By LARRY VAUGHT
Chloe Abbott was a three-time first team All-American sprinter when she transferred from Purdue to Kentucky after coach Lonnie Green, who recruited her at Purdue, left to become the coach at Kentucky last summer.
She’s a 400-meter dash specialist who one day hopes to complete that event in 49 seconds, a hefty goal for any athlete.
She’s also a theater major/vocal performance minor who made a huge impression a few weeks ago when she sang the national anthem before the Kentucky-Texas A&M basketball game in Rupp Arena. She had to audition to get the invitation to sing and then get permission from Green to miss practice so she could sing.
“Coach was all for it,” Abbott said. “When I first heard about it, I thought, ‘How many people get a chance to do something like this?’ I don’t have a lot of time on my own to travel and audition because of track. Being able to perform in front of more than 20,000 people on a Tuesday night while still doing track was like the perfect storm. I jumped at the chance and was lucky enough to get picked. Now I hope I get to do it again.”
Based on the reception she got in Rupp Arena, that certainly would suit Kentucky fans.
“The fan reaction was fun. It gave me validation that I was able to do well. I was glad I could perform in a way that the audience appreciated,” Abbott, who is from Detroit, said. “I know a lot of people think some singers are cocky and big-headed. It was nice to know what I did was appreciated.”
She said her teammates weren’t surprised by her performance because they’ve now had time to get to know her — and her singing abilities.
“I sing all the time. They were all so supportive and shouted me out on social media. They showed up at the game and some friends even got down on the court,” Abbott said. “It was really just a good environment. Not strict, high intensity. Then I got to enjoy the game.”
She got to sing the national anthem before a Purdue basketball game in front of about 14,000. However, she said that was “way scarier” than singing in front of more people at Rupp Arena.
“At Rupp Arena you can only see a certain amount of people,” Abbott said. “It didn’t seem as intimidating. At Purdue, I could see everything. It shocked me at first and was my first time to sing in front of that many people. At Rupp I was not so scared that I thought I might drop the mic. It was really fun and I would love to do it again.”
Abbott says her mother tells her she has always loved singing. She said her parents put her into performing activities to “burn off steam” and she liked what she found. She’s also so competitive that she worked at her singing because her older sister was a better singer.
“I was jealous of her,” Abbott laughed and said. “I worked hard to be the best singer in my family. Then I just decided that’s what I wanted to do with the rest of my life and track just happened to weave its way into that. Track is not acting or music but it has helped because running track has got me on stage, on camera, on film. Track is my ticket to more exposure.”

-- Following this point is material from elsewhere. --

Simulation summary

At the G0W0@r²SCAN, before the exciton level, α-Mg₂SiO₄ shows a one-shot GW bandgap before subtracting the exciton binding energy of 8.40 eV. According to G0W0@r²SCAN, before the exciton, BaCaSi (space group Pnma) has a one-shot GW bandgap before subtracting the exciton binding energy of 0.73 eV. According to G0W0@r²SCAN, before the exciton, bixbyite In₂O₃ has a one-shot GW bandgap before subtracting the exciton binding energy of 2.85 eV. At the G0W0@r²SCAN, before the exciton level, K2Ti3O7 (space group P21/m) shows a one-shot GW bandgap before subtracting the exciton binding energy of 5.17 eV. According to G0W0@r²SCAN, before the exciton, ordered ZnSe₀.₇₅S₀.₂₅ (space group No. 215) has a one-shot GW bandgap before subtracting the exciton binding energy of 2.89 eV. At the G0W0@r²SCAN, before the exciton level, Ti3SnO8 (space group P2) shows a one-shot GW bandgap before subtracting the exciton binding energy of 4.16 eV. At the G0W0@r²SCAN, before the exciton level, Ca₃AlTi₂Si₃O₁₄F (space group No. 2) shows a one-shot GW bandgap before subtracting the exciton binding energy of 5.62 eV. At the G0W0@r²SCAN, before the exciton level, InNbO₄ (space group No. 13) shows a one-shot GW bandgap before subtracting the exciton binding energy of 5.05 eV. According to G0W0@r²SCAN, before the exciton, K2NiF4-type Ba₂ZrO₄ has a one-shot GW bandgap before subtracting the exciton binding energy of 5.20 eV. At the G0W0@r²SCAN, before the exciton level, SrAl₂O₄ (space group No. 4) shows a one-shot GW bandgap before subtracting the exciton binding energy of 7.29 eV. At the G0W0@r²SCAN, before the exciton level, Mg₂Ge₃O₈ (space group No. 186) shows a one-shot GW bandgap before subtracting the exciton binding energy of 5.84 eV. According to G0W0@r²SCAN, before the exciton, Cd₈Be₈O₁₅Se (space group No. 5) has a one-shot GW bandgap before subtracting the exciton binding energy of 2.56 eV. At the G0W0@r²SCAN, before the exciton level, CsK₂PdF₅ (space group No. 127) shows a one-shot GW bandgap before subtracting the exciton binding energy of 6.43 eV. According to G0W0@r²SCAN, before the exciton, diopside (CaMgSi2O6) (space group C2/c) has a one-shot GW bandgap before subtracting the exciton binding energy of 8.52 eV. According to G0W0@r²SCAN, before the exciton, MgZnSnO₄ (space group No. 74) has a one-shot GW bandgap before subtracting the exciton binding energy of 4.63 eV. According to G0W0@r²SCAN, before the exciton, MgIn₂O₄ (space group No. 74) has a one-shot GW bandgap before subtracting the exciton binding energy of 3.52 eV. According to G0W0@r²SCAN, before the exciton, Mg3TeO6 (space group R3) has a one-shot GW bandgap before subtracting the exciton binding energy of 6.23 eV. According to G0W0@r²SCAN, before the exciton, La₃RhO₆ (space group No. 148) has a one-shot GW bandgap before subtracting the exciton binding energy of 3.14 eV. At the G0W0@r²SCAN, before the exciton level, Zn3MoN4 (space group Pmn21) shows a one-shot GW bandgap before subtracting the exciton binding energy of 3.33 eV. According to G0W0@r²SCAN, before the exciton, orthorhombic CaZrO₃ (space group No. 62) has a one-shot GW bandgap before subtracting the exciton binding energy of 6.27 eV. At the G0W0@r²SCAN, before the exciton level, α-Mg₂C₃ shows a one-shot GW bandgap before subtracting the exciton binding energy of 3.12 eV. According to G0W0@r²SCAN, before the exciton, MgS2O7 (space group P-1) has a one-shot GW bandgap before subtracting the exciton binding energy of 10.17 eV. According to G0W0@r²SCAN, before the exciton, ordered Sn₀.₅Ge₀.₅O₂ (space group No. 109) has a one-shot GW bandgap before subtracting the exciton binding energy of 3.53 eV. According to G0W0@r²SCAN, before the exciton, ordered SrSe₀.₅S₀.₅ (space group No. 166) has a one-shot GW bandgap before subtracting the exciton binding energy of 4.13 eV. At the G0W0@r²SCAN, before the exciton level, thortveitite-type In2Ge2O7 (space group C2/m) shows a one-shot GW bandgap before subtracting the exciton binding energy of 4.53 eV.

Abbott, who would like to perform on Broadway, is far from ordinary on the track. She set numerous records at Purdue during her All-American career in the 400 and 4×400 relay. She ran the second fastest time in the 400 at Purdue in 51.57 seconds in the NCAA.
The junior says she is training better now than she ever has and is learning to maintain speed and running better times earlier in the season than she ever has. She also says being in the SEC where track is “not just something to get a degree and get through college” but is a sport with big-time athletes and a lot of attention has motivated her.
She’s part of a UK 4×400 relay team that finished in 3 minutes, 32.15 seconds at Arkansas — the nations’ fourth best indoor time this season.
Her specialty is the 400 where she wants to hit 51 seconds during indoor season so she can get down to 49 seconds outdoors.
“That has been my goal since before college,” Abbott said. “You are going to see a lot more improvement from me here at Kentucky. I want to leave my mark and knock people off that (school record) board just like I did at Purdue.”
The 400 is not a race for everyone. It’s basically a quarter-mile sprint that requires speed and endurance. It was not an event she picked for herself.
“They chose for me in high school because I was long and had speed,” the UK junior, a three-time Michigan state champion her senior year, said. “I actually cried the first time I ran it and didn’t want to do it again. But I started getting better and embraced it. I do have long legs and the 400 gives you a little big longer to turn over. It took me some time to get comfortable but now it is my race and I know how to properly run it.”
What about the relay?
“I usually feel like I need another 60 to 100 meters to just keep going in the relay,” Abbott said.
Green has had a knack for inspiring her — the main reason she chose to transfer to Kentucky after he got the job.
“I knew once he took the job, I was going where he did,” Abbott said. “He is very inspirational in a way that is very Christian like. Just a Godly man and he reminds me of my dad. He knows me as an athlete and person. I have always felt such a strong relationship with him because he knows me and how to develop me. A lot of people just don’t know how amazing he is. He’s low key but he knows all the secret ingredients to make me really good.”